A week on and i am back to 56.0kg. yay!
It was a hard week, with Mum's birthday last Saturday and gorgeous food galore. I thought i did pretty well following the diet that day but i must have snacked on a few more chippees than i realized...which resulted in a 400gm gain. But i did not let it deter me, getting up at 6.30 for a 45min run the next day.
i did well the next but on Tues it was Mum's actual birthday and she wanted to go out for brunch before they went home, and i had made a peanut butter cake with cream cheese frosting (was delish by the way) so that combined with a steak sandwich and chips and i was lagging again! But since then i have tried hard and got back down to 56.0 which is the second lowest my weight has been, beaten only by 100gms when i weighed 55.9kg on New years eve morning.

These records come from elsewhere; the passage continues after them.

We ran AK13 on In2GaAlSb4 [R3m, No. 160] and found that its electron band mass is 0.05 m_e.
We ran PET-OMAD-S (machine-learned potential) on Hf2W3 [R-3m] (on the lattice of Ti2W3) (remark: without LO-TO splitting) and found that its highest phonon wavenumber at q = 0 (without LO–TO splitting) is 210 cm⁻¹.
We ran PET-OMat-S+D3(BJ) (machine-learned potential) on In2S3 [C2/c, No. 15] and found that its ΔE relative to C2/m is 53.37 meV atom⁻¹.
We ran SevenNet-0 (machine-learned potential) on Ba2ZnAl7 [P-4m2, No. 115] and found that its lowest zone-center optical phonon frequency (negative if imaginary) is 28.78 cm⁻¹.
When Na2AuAs [Cmcm, No. 63] is calculated with WC, the computed Eg is 0.33 eV.
We ran DFT-r2SCAN on Cs2HgPbSe4 [I-4, No. 82] and found that its directionally averaged hole effective mass (harmonic mean) is 0.631 m_e.
When YAgOS [R-3m, No. 166] is calculated with r²SCAN50, the computed Eg is 4.68 eV.
When RhAl3S6 [R-3] is calculated with DD-RSH-CAM, the computed Eg^dir is 2.360 eV.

DFT results

| crystal | symmetry | system | theory | remark | result |
|---|---|---|---|---|---|
| orthorhombic Rh2Si (1 1 1) | Pnma | outer planes as cut: Rh/Si/Si/Rh at depths of 0.0/0.1/0.3/0.9 Å, axes: 5.5 × 3.9 × 7.4 Å | RPBE//rev-vdW-DF2 | not checked against measurements | work function 4.73 eV |
| hexagonal ZrB2 | P6/mmm | AlB2-type, (0001)[2-1-10] shear, other stress components relaxed | r2SCAN | - | distance between the Zr-B neighbours that the load stretches most (at 0% shear strain) 2.549 Å; distance between the Zr-B neighbours that the load stretches most (at 1.4% shear strain) 2.565 Å; distance between the Zr-B neighbours that the load stretches most (at 3.5% shear strain) 2.590 Å; distance between the Zr-B neighbours that the load stretches most (at 7% shear strain) 2.636 Å; distance between the Zr-B neighbours that the load stretches most (at 10.5% shear strain) 2.686 Å; distance between the Zr-B neighbours that the load stretches most (at 14% shear strain) 2.740 Å |
| crystalline Si3Ge (P-4m2) with 7.5×10²⁰ cm⁻³ of As impurities at 6.25% Ge-site occupancy | - | ordered alloy, neutral dopants in a periodic supercell, undoped r2SCAN lattice parameters, without SOC | r2SCAN | the same calculation in HSE06 missed its lab check | optical effective mass along c (undoped host with as many electrons in rigid bands) 0.426 m_e; optical effective mass perpendicular to c (undoped host with as many electrons in rigid bands) 0.453 m_e |
| wet-chemical oxidation of the silicon–germanium bond in SiH2F–GeH3 (SiGe cluster model) by aqueous peracetic acid | - | stepwise oxidation mechanism, 3 additional explicit waters, etchant concentration 1 mol/L | PBE0-D3(BJ)/SMD//B3LYP-D4 | this method missed its lab check; in ωB97M-V/SMD it lies below a neighboring minimum, so is no barrier from that side | Gibbs energy of the first transition state relative to the separated reactants (Si-O forms and H transfer, 25 °C) 31.1 kJ/mol |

Within evGW0@PBEsol, HfS₂ (#166) is found to have a calculated min. direct gap of 3.285 eV.
ordered ZnSiP₀.₅As₁.₅ (#5) was studied in DD-RSH-CAM, where its calculated min. direct gap equals 1.815 eV.
antiperovskite Mg₃NBi (at 20 GPa) was studied in r2SCAN50, where its calculated min. direct gap equals 3.917 eV.
Within PBEsol+D3, Al₃P₂Sb (#119) (biaxially strained by +1% in the (001) plane) is found to have a calculated min. direct gap of 1.107 eV.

So cracking back into it. Except tomorrow night it is my sis in laws Hen's night dinner at a Mexican/creole place. Eek! There's always something. Luckily after that there's nothing until the 28th of this month to distract me. Anyway i only have 1kg to lose before i start on consolidation! So excited.
In other news a friend has bought the Dukan book, she started reading it yesterday. Yay i have a Dukan Friend! Hope she likes it and doesn't think it's a load of bollocks lol.